It's a good bet that wintry weather will cause at least some of your workers to arrive late or stay at home. Before a storm hits, be sure employees know about your company's inclement weather policy. If you don't have a policy, now's the time to create one. A written policy that's been distributed to all employees will help everyone avoid misunderstandings and can also serve as a checklist if you have to close for the day.
What Your Policy Should Cover
Paying employees. Generally, nonexempt employees must be paid for the hours they work, while exempt employees who work any part of the day are entitled to an entire day's pay.
Special rules apply to restaurants, hotels, and retail establishments. If the weather does not allow these establishments to open, or if nonexempt employees do not report to work because of inclement weather, there is no obligation to pay those employees. Restaurants and hotels that close early due to bad weather must provide at least two hours' pay for nonexempt employees who report to work; retail establishments must provide at least four hours' pay.
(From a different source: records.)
DFT results

Calculations on triclinic Li6Mg2Ta5Sb5O30 (P1, #1) with r2SCAN, an upper bound yield an energy gain from the polar distortion of 1.4 meV per atom and a polarisation reversal barrier of 12.3 meV per atom.
With r2SCAN+U, we obtain for cubic NiO2 (Fd-3m, #227) a formation enthalpy of -0.68 eV atom⁻¹.
Calculations on orthorhombic Zn5(CN2)4(OH)F (Imm2, #44) with DD-r2SCANH with spin-orbit coupling yield a DD-r²SCANH Eg(min. direct) − Eg(fundamental) of 0.00 eV.
With r2SCANh, we obtain for monoclinic Rb4NaLu3Ta2O12 (P21, #4) a net magnetization of 0.00 μB/atom.
With r2SCAN meta-GGA, we obtain for orthorhombic ZnAlRhO4 (Imma, #74) an optical dielectric constant calculated with r2SCAN of 4.80.
Calculations on monoclinic NbV2O6 (Pc, #7) with r2SCAN+U yield a shear modulus of elasticity of 96 GPa and a Young's modulus of elasticity of 248 GPa.
With r2SCAN meta-GGA, we obtain for Zn2Ga2O5 (R3m) a shear modulus of elasticity of 53 GPa and a Young's modulus of elasticity of 145 GPa.
With r2SCANh, we obtain for monoclinic Tl2NiMnO6 (P21/c, #14) a formation enthalpy of -1.25 eV atom⁻¹.
Calculations on orthorhombic GeAs2 (Pnma, #62) with HSE06+D3 (remark: relaxed again to a volume 9% smaller than its try's) yield a frequency of the highest optical mode at Γ calculated with the HSE06 hybrid functional, neglecting LO–TO splitting of 321 1/cm, a relative contribution of the most intense peak to the total infrared intensity at the HSE06 level of 44 %, an integrated molar absorption coefficient of the strongest IR line at the HSE06 level of 113 km/mol per formula unit, a total IR intensity per unit volume (HSE06) of 3.93 km/mol per Å³ and a strongest IR-active phonon frequency from the HSE06 hybrid functional of 262 1/cm.
With HSE06 hybrid DFT, we obtain for orthorhombic TeO2 (Fdd2, #43) a net magnetization of 0.00 μB/atom.
Calculations on Sn3As4 (P-43m) with r2SCAN+rVV10 yield a shear modulus of elasticity of 26 GPa and a Young's modulus of elasticity of 66 GPa.
Calculations on VW2Mo2 (C2/m) with r2SCAN meta-GGA yield a cell volume per atom of 15.3 Å³ per atom.
Calculations on ScZrH6 (Pm-3) (spin-orbit: if heavy) with anisotropic Eliashberg theory in r2SCAN yield an anisotropic Eliashberg Tc with the r2SCAN functional (incl. SOC correction, if any) of 16.1 K.
With r2SCAN+rVV10, we obtain for monoclinic Ta4WSb3As (Cm, #8) a cell volume per atom of 19.9 Å³ per atom.
In the lab, La2Hf2O7 (Fd-3m) shows a band gap of 5.6 eV (film, photoconductivity). Calculations on pyrochlore La2Hf2O7 (Fd-3m, #227) with HSE06 hybrid DFT yield a theoretical bandgap energy of 5.98 eV.
With r2SCAN+rVV10, quasi-harmonic to first order, we obtain for tetragonal ordered In0.75Al0.25N (I-42m, #121) a mean linear thermal expansion coefficient at 300 K from r2SCAN of 3.6 ppm/K, a linear thermal expansivity α averaged from 300 K to 1000 K using the r2SCAN meta-GGA of 5.0 ppm/K, a thermodynamic Gruneisen parameter γth at T = 300 K from the r2SCAN meta-GGA of 0.78 and a (∂P/∂T)_V at 300 K (r2SCAN) of 1.68 MPa/K.
Calculations on the (112) face of tetragonal Sc2Ni2SnTe (P-4m2, #115) (non-spin-polarized) with r2SCAN+rVV10 yield a work function of 3.91 eV.
With r2SCAN meta-GGA, we obtain for the (100) face of monoclinic Ba2Pb (C2/m, #12) an ionisation energy of 1.99 eV.
Calculations on AgMnF6 (P-1) with r2SCAN+U yield a Λ50 (r2SCAN+U phonon BTE, 300 K) of 10.6 nm and a four-phonon contribution to the total scattering rate of heat-carrying phonons at 300 K (BTE, r2SCAN+U) of 21.3 %.
Calculations on hexagonal Ba5Y3Zn3TaO15 (P63mc, #186) with r2SCAN meta-GGA yield a mass per unit volume of 6.48 g/cc and a cohesive energy of 5.82 eV atom⁻¹.
Experiment gives IrTe2 (P-3m1) a plasma energy of 4.84 eV (single crystal, in the basal plane, 300 K, reflectance). Calculations on IrTe2 (P-3m1) with r2SCAN, from the optical spectrum yield a free-carrier plasma energy of 5.18 eV.
With r2SCAN, from the optical spectrum, we obtain for trigonal La4Ta4W5O27 (P-3c1, #165) (wavelength: 633, thickness: 10) a free-carrier plasma energy of 3.50 eV.
Calculations on the (101) surface of C49 TiSi2 (Cmcm) with r2SCAN+rVV10 yield a γ_surf of 1.95 J/m^2.
With r2SCAN meta-GGA, we obtain for orthorhombic Ca2OCl2 (Ibam, #72) (remark: or more) a hole effective mass in the heaviest direction of 50 m_e.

Exempt employees must be paid for the full day if their employer is closed for the entire day, opens late, or closes early. They may, however, be asked to substitute accrued paid time for work time missed. Hourly employees who would otherwise be paid may also be offered the option of using accrued time.
Circumstances that cause you to close. Many policies state a general approach to closing, such as, "We are always open unless the state government closes."
Notification of closing. Decide how you will notify employees if your company will be closed. For example, you might require them to listen to a particular radio station for an announcement, phone a supervisor, or check a voicemail message.
Key jobs. Depending on the nature of your business, you might need only key employees to report for work during bad weather. Health care workers at a nursing home, for example, would have to be on duty, but the business office might close.
Who decides. Your policy should specify who has the authority to close your operations. A large organization or one with several work sites might need to authorize more than one person.
Safety. Consider stating that employees should not endanger themselves trying to get to work during bad weather. This might help you avoid problems if an employee is injured on the way to work.